Muhammad Ayub Ali :
The forthcoming FY2025-26 national budget is expected to incorporate several key proposals from the Dhaka Stock Exchange (DSE), reflecting a strong alignment with the capital market’s reform agenda.
These measures-ranging from tax incentives to investor protection-aim to rebuild confidence, deepen market participation, and stimulate long-term investment in both equity and debt markets.
Talking to the The New Nation, DSE Chairman Mominul Islam stated, “We are hoping for an investor-friendly budget that will revitalize the market and restore much-needed confidence.”
Strengthening Investor Protection A central element of DSE’s proposal is allowing brokers and dealers to utilize interest from Consolidated Customer Accounts (CCA), provided that 25percent of it is deposited into the Investors’ Protection Fund (IPF).
This fund would compensate investors affected by failed brokerages like Moshiur Securities, Tamha Securities, and Banco Securities.
This initiative is already partly underway.

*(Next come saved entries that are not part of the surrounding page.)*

O 10.544 3.722 4.488
Zn 6.733 10.06 4.636
Ga 0.04 10.358 4.608
O 10.894 10.237 4.712
O 12.026 6.296 4.998
O 8.472 10.827 5.038
Zn 10.134 2.022 5.137
O 2.975 5.735 5.237
O 1.303 0.891 5.252
Zn 2.099 2.554 5.345
O 8.165 5.627 5.333
Ga 3.708 7.497 5.263
O 10.8 0.287 5.494
Zn 10.102 5.237 5.542
Zn 4.414 12.148 5.745
O 5.579 1.194 5.757
Zn 7.544 3.743 5.783
Zn 1.011 5.507 5.785
O 5.387 6.925 5.822
O 9.707 8.03 5.936
Zn 7.547 0.825 6.039
Ga 7.223 7.126 6.03
O 5.56 10.636 6.005
O 1.017 10.88 6.091
Ga 9.512 9.862 6.251
Zn 11.507 7.455 6.493
Zn 4.703 5.308 6.605
O 8.774 2.491 6.659
O 2.692 8.084 6.653
O 5.937 3.859 6.849
Ga 1.466 12.588 6.788
Ga 4.81 2.297 7.021
O 3.062 2.813 7.011
O 3.25 12.459 7.239
Zn 1.635 9.533 7.308
Zn 11.179 12.426 7.29
O 10.644 5.719 7.367
O 7.938 9.532 7.502
Ga 6.536 10.776 7.537
O 7.584 12.336 7.549
O 10.585 10.581 7.566
O 0.943 5.164 7.712
O 12.656 8.376 7.698
O 7.427 6.747 7.85
O 0.218 0.249 8.082
Zn 2.235 6.869 8.065
O 3.697 5.553 8.172
Ga 9.663 2.593 8.299
O 11.446 3.072 8.345
Zn 2.519 3.961 8.408
Ga 11.919 4.84 8.417
Zn 9.268 6.462 8.444
O 5.487 2.126 8.715
Zn 6.716 3.678 8.735
Ga 11.494 9.402 8.681
O 10.047 0.814 8.759
Zn 3.768 11.565 8.886
O 2.326 10.214 9.031
O 5.531 10.751 9.038
Ga 8.53 12.523 9.106
O 10.091 8.237 9.218
Ga 8.561 9.321 9.235
O 8.521 3.445 9.432
Zn 12.254 1.455 9.458
Ga 6.787 6.733 9.654
O 5.945 4.904 9.993
Ga 4.056 5.686 10.05
O 2.416 7.062 10.021
O 8.948 10.957 9.973
O 11.76 5.616 10.075
O 5.068 7.284 10.056
Ga 5.32 1.213 10.239
O 12.033 10.179 10.179
Zn 1.081 11.123 10.236
O 7.136 0.53 10.271
O 3.002 4.095 10.27
O 8.549 6.241 10.256
O 3.873 0.127 10.423
O 7.35 8.58 10.407
Zn 3.001 8.91 10.382
H 6.905 12.332 10.717
Zn 0.85 6.407 10.854
Zn 10.676 7.2 10.901
Zn 6.055 10.255 10.872
O 12.482 2.613 11.048
O 0.092 12.635 10.964
Zn 8.685 4.531 11.077
Zn 11.189 11.403 11.357
Zn 11.798 4.301 11.643
O 4.459 9.396 11.643
Zn 1.937 3.461 11.692
Zn 5.646 3.983 11.766
O 12.4 7.676 11.754
O 1.821 10.012 11.777
O 5.249 2.058 11.914
Zn 5.098 7.595 12.002
Ga 8.103 11.311 11.963
O 9.706 12.35 12.027
Zn 3.385 0.754 12.224
O 0.899 4.995 12.249
Zn 8.027 8.287 12.245
Ga 0.16 1.251 12.291
O 4.547 5.636 12.278
O 7.393 4.32 12.586
O 10.2 4.719 12.569
O 9.799 7.511 12.643
Ga 0.517 9.047 12.636

A periodic cell (Ga24HO84Zn48, charge -1), relaxed in HSE06:
157
Lattice="12.67 0 0 0 12.67 0 0 0 12.67" pbc="T T T"
O 1.906 1.81 0.015
Zn 3.426 10.521 0.141
O 11.859 10.248 0.526
O 8.611 9.916 0.55
Zn 5.979 0.76 0.655
O 6.521 7.74 0.65
O 4.398 12.2 0.672
Zn 7.09 5.931 0.924
O 7.666 12.459 0.895
O 11.684 0.822 0.956
Zn 8.945 3.756 1.049
Ga 9.701 0.451 1.069
Zn 10.336 9.207 1.071
Zn 1.037 6.04 1.168
Ga 10.28 6.243 1.274
O 1.31 7.989 1.351
Zn 4.319 5.629 1.493
O 9.028 2.04 1.753
Zn 7.474 10.812 1.844
Zn 11.988 11.752 1.832
O 2.941 10.291 1.998
O 8.754 5.514 2.059
O 11.935 5.777 2.123
O 2.603 5.351 2.153
O 10.044 11.872 2.446
O 6.056 1.359 2.473
Zn 4.482 11.349 2.506
O 5.861 6.02 2.578
O 10.402 7.928 2.583
Ga 2.246 8.82 2.743
Zn 5.791 8.033 2.791
O 6.04 10.107 2.81
Ga 7.701 1.846 3.048
O 0.524 11.508 3.235
Zn 12.159 7.467 3.372
Zn 7.419 5.245 3.506
Zn 12.005 4.471 3.589
O 3.793 8.103 3.552
Zn 4.82 1.661 3.847
Ga 2.719 4.575 3.754
Zn 1.957 12.517 3.817
O 7.28 3.388 3.921
O 3.841 12.518 3.913
Zn 9.257 8.192 4.045
O 0.818 8.757 3.965
O 3.575 3.036 4.099
O 8.503 0.814 4.343
Ga 9.851 11.903 4.288
O 1.033 4.026 4.411
O 7.343 8.15 4.42
O 10.541 3.731 4.496
Zn 6.739 10.058 4.645
Ga 0.062 10.37 4.601
O 10.923 10.263 4.724
O 12.024 6.298 5.003
O 8.495 10.8 5.01
Zn 10.113 2.029 5.131
O 2.958 5.714 5.227
O 1.294 0.902 5.272
O 8.161 5.629 5.332
Ga 3.686 7.473 5.262
Zn 2.097 2.56 5.359
O 10.79 0.301 5.493
Zn 10.107 5.249 5.546
Zn 4.417 12.145 5.749
O 5.574 1.196 5.758
Zn 7.538 3.747 5.782
Zn 0.996 5.49 5.782
O 5.361 6.895 5.814
O 9.733 8.05 5.936
Zn 7.546 0.828 6.039
Ga 7.186 7.1 6.02
O 5.575 10.646 6.013
O 1.042 10.884 6.082
Ga 9.523 9.871 6.257
Zn 11.52 7.464 6.497
Zn 4.671 5.273 6.587
O 2.676 8.068 6.645
O 8.769 2.498 6.661
O 5.933 3.851 6.848
Ga 1.47 12.587 6.795
Ga 4.813 2.289 7.027
O 3.075 2.826 7.012
O 3.251 12.467 7.239
Zn 1.637 9.531 7.307
Zn 11.179 12.442 7.286
O 10.644 5.729 7.372
O 7.955 9.553 7.511
Ga 6.547 10.782 7.541
O 7.592 12.339 7.547
O 10.589 10.595 7.565
O 0.933 5.159 7.711
O 12.649 8.402 7.705
O 7.42 6.773 7.836
O 0.218 0.264 8.075
Zn 2.245 6.861 8.07
O 3.698 5.547 8.17
Ga 9.657 2.596 8.298
O 11.432 3.085 8.353
Zn 2.514 3.965 8.413
Ga 11.91 4.846 8.418
Zn 9.265 6.505 8.426
O 5.484 2.117 8.717
Zn 6.708 3.669 8.738
Ga 11.487 9.422 8.685
O 10.041 0.823 8.759
Zn 3.77 11.569 8.885
O 2.328 10.221 9.031
O 5.537 10.761 9.032
Ga 8.534 12.523 9.103
O 10.091 8.255 9.224
Ga 8.563 9.338 9.243
O 8.515 3.438 9.428
Zn 12.25 1.459 9.46
Ga 6.79 6.735 9.639
O 5.943 4.9 9.988
Ga 4.068 5.678 10.039
O 2.425 7.062 10.019
O 8.955 10.968 9.973
O 11.766 5.62 10.073
O 5.078 7.269 10.054
Ga 5.325 1.206 10.239
O 8.54 6.242 10.232
O 12.021 10.197 10.18
Zn 1.074 11.112 10.249
O 7.139 0.532 10.26
O 3.005 4.101 10.273
O 3.877 0.131 10.423
O 7.357 8.581 10.402
Zn 2.995 8.912 10.381
H 6.918 12.345 10.71
Zn 0.857 6.413 10.856
Zn 10.694 7.214 10.9
Zn 6.054 10.249 10.865
O 12.495 2.618 11.049
O 0.099 12.644 10.97
Zn 8.679 4.54 11.061
Zn 11.2 11.421 11.377
Zn 11.804 4.306 11.635
O 4.459 9.382 11.636
Zn 1.937 3.474 11.697
O 12.414 7.695 11.736
Zn 5.65 3.979 11.764
O 1.819 10.009 11.781
O 5.255 2.048 11.91
Zn 5.109 7.584 11.995
Ga 8.109 11.323 11.979
O 9.704 12.357 12.048
Zn 3.404 0.769 12.226
O 0.898 5.005 12.249
Zn 8.035 8.295 12.242
Ga 0.175 1.26 12.289
O 4.562 5.626 12.292
O 7.398 4.316 12.572
O 10.204 4.718 12.561
O 9.809 7.508 12.644
Ga 0.519 9.049 12.643

A periodic cell (Ga24HO84Zn48, charge -1), relaxed in r2SCAN:
157
Lattice="12.67 0 0 0 12.67 0 0 0 12.67" pbc="T T T"
O 8.777 9.91 0.001
Ga 0.559 9.073 0.102
O 6.742 11.563 0.081
Zn 3.284 10.718 0.15
O 6.931 7.929 0.439
O 11.869 10.288 0.546
Zn 5.857 0.513 0.698
O 4.061 12.354 0.841
Zn 7.036 6.087 0.976
Zn 10.271 9.258 1.019
Ga 10.123 0.684 1.141
O 11.981 0.914 1.07
Zn 4.085 6.187 1.085
Zn 7.103 9.865 1.07
Zn 8.833 3.833 1.157
Zn 0.999 6.026 1.33
Ga 10.3 6.241 1.291
O 1.048 8.004 1.562
O 8.971 2.02 1.653
Zn 12.127 11.739 1.869
O 2.906 10.21 2.015
O 8.74 5.606 2.113
O 2.671 5.473 2.156
O 11.893 5.784 2.219
O 6.208 1.094 2.491
Zn 4.451 11.259 2.536
O 10.203 12.042 2.463
O 5.855 6.131 2.568
O 10.36 8.004 2.552
O 5.987 9.946 2.65
Ga 2.186 8.818 2.862
Zn 5.55 7.994 2.992
Ga 7.756 1.842 3.067
O 0.604 11.53 3.303
Zn 12.121 7.536 3.384
Zn 7.32 5.314 3.539
Zn 12.055 4.503 3.692
Ga 2.887 4.625 3.71
Zn 4.908 1.631 3.795
O 3.705 8.178 3.755
O 7.259 3.404 3.879
O 3.881 12.527 3.909
Zn 2.009 12.592 3.852
Zn 9.148 8.02 3.969
O 3.697 3.044 4.063
O 0.782 8.779 4.122
Ga 9.893 11.996 4.292
O 8.614 0.907 4.386
O 1.157 4.063 4.362
Zn 6.852 10.156 4.383
O 7.323 8.18 4.506
O 10.562 3.77 4.573
Ga 0.065 10.422 4.662
O 10.927 10.35 4.735
O 12.046 6.306 5.02
O 8.5 10.931 5.013
Zn 10.193 2.078 5.245
O 1.337 0.994 5.313
O 3.064 5.678 5.29
Zn 2.24 2.623 5.352
O 8.132 5.644 5.365
Ga 3.713 7.459 5.412
O 10.871 0.344 5.55
Zn 10.071 5.284 5.614
Zn 1.065 5.524 5.728
Zn 4.435 12.16 5.748
O 5.619 1.194 5.772
Zn 7.527 3.742 5.771
O 5.638 10.683 5.779
O 9.76 8.036 5.855
Zn 7.578 0.821 6.041
O 5.399 6.926 5.962
Ga 7.236 7.16 6.138
Ga 9.554 9.867 6.128
O 0.994 10.958 6.159
Zn 11.522 7.456 6.508
O 8.757 2.513 6.699
Zn 4.764 5.255 6.703
O 2.668 8.06 6.754
Ga 1.486 12.653 6.817
O 5.987 3.804 6.941
Ga 4.903 2.214 7.144
O 3.172 2.818 7.06
O 3.273 12.495 7.25
Zn 1.591 9.521 7.267
Ga 6.557 10.734 7.338
Zn 11.172 12.427 7.328
O 7.95 9.485 7.386
O 10.613 5.771 7.453
O 0.942 5.206 7.646
O 10.476 10.609 7.571
O 7.538 12.32 7.557
O 12.603 8.443 7.718
O 7.439 6.68 7.955
Zn 2.285 6.779 8.1
O 0.251 0.214 8.204
Ga 9.646 2.661 8.326
O 11.444 3.105 8.299
O 3.805 5.545 8.3
Zn 2.514 3.969 8.387
Ga 11.948 4.868 8.415
Zn 9.271 6.458 8.636
O 10.039 0.851 8.745
Ga 11.443 9.474 8.678
O 5.383 10.549 8.714
O 5.66 1.972 8.816
Zn 6.712 3.658 8.841
Zn 3.723 11.558 8.901
O 2.154 10.317 9
Ga 8.565 9.376 9.13
Ga 8.495 12.566 9.094
O 10.099 8.275 9.29
Zn 12.064 1.516 9.51
O 8.571 3.596 9.464
Ga 6.735 6.646 9.751
Zn 0.883 11.541 9.764
O 2.454 7.124 9.995
Zn 5.405 9.221 10.019
O 8.889 10.975 9.994
O 5.894 4.905 10.061
O 11.828 5.612 10.104
O 12 10.373 10.104
O 2.396 4.422 10.198
Ga 3.979 5.694 10.236
O 7.298 8.611 10.177
Ga 5.67 0.929 10.33
O 4.083 0 10.436
Zn 1.895 8.897 10.355
O 7.423 0.363 10.511
O 8.472 6.334 10.474
O 5.101 7.31 10.452
Zn 1.062 6.071 10.823
Zn 11.11 7.34 10.863
O 0.136 0.06 11.04
O 12.024 2.558 11.13
Zn 8.717 4.564 11.186
O 0.217 7.901 11.387
Zn 11.335 11.455 11.547
Zn 11.79 4.318 11.729
Ga 8.277 11.578 11.742
Zn 8.383 8.041 11.802
O 4.865 9.859 11.839
O 5.366 1.887 11.936
Zn 5.67 3.82 11.866
O 1.804 10.077 11.874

The Bangladesh Securities and Exchange Commission (BSEC) has implemented the rule, allowing brokers to retain 75percent of CCA interest while directing the remaining 25percent to the IPF. “This is a very positive step,” said Islam.
In addition, the BSEC has reduced the annual BO (Beneficiary Owner) account maintenance fee from Tk450 to Tk150-a meaningful relief for small investors.
Easing the Burden of Negative Equity DSE is pushing for a complete waiver of negative equity in margin accounts-where loan obligations exceed the market value of an investor’s portfolio.
The plan proposes a six-year period for brokers and merchant banks to write off these losses gradually, providing breathing room for both intermediaries and clients.
The DSE’s proposed budget calls for major tax reforms, including reducing Advance Income Tax from Tk50 to Tk15 per Tk100,000 and widening the tax gap between listed and unlisted companies from 5percent to 10percent to boost IPOs.
It also recommends capping brokerage commissions at 0.35percent and granting tax exemptions on income from Asset-Backed Securities and Zero Coupon Bonds to attract long-term investors.
Strategically, the DSE urges the listing of privatized state-owned enterprises and MNCs like Unilever and Novartis within a set timeframe.
It also suggests securitizing toll revenues, developing government land through REITs, and encouraging SOEs like BAPEX to raise capital via listed bonds.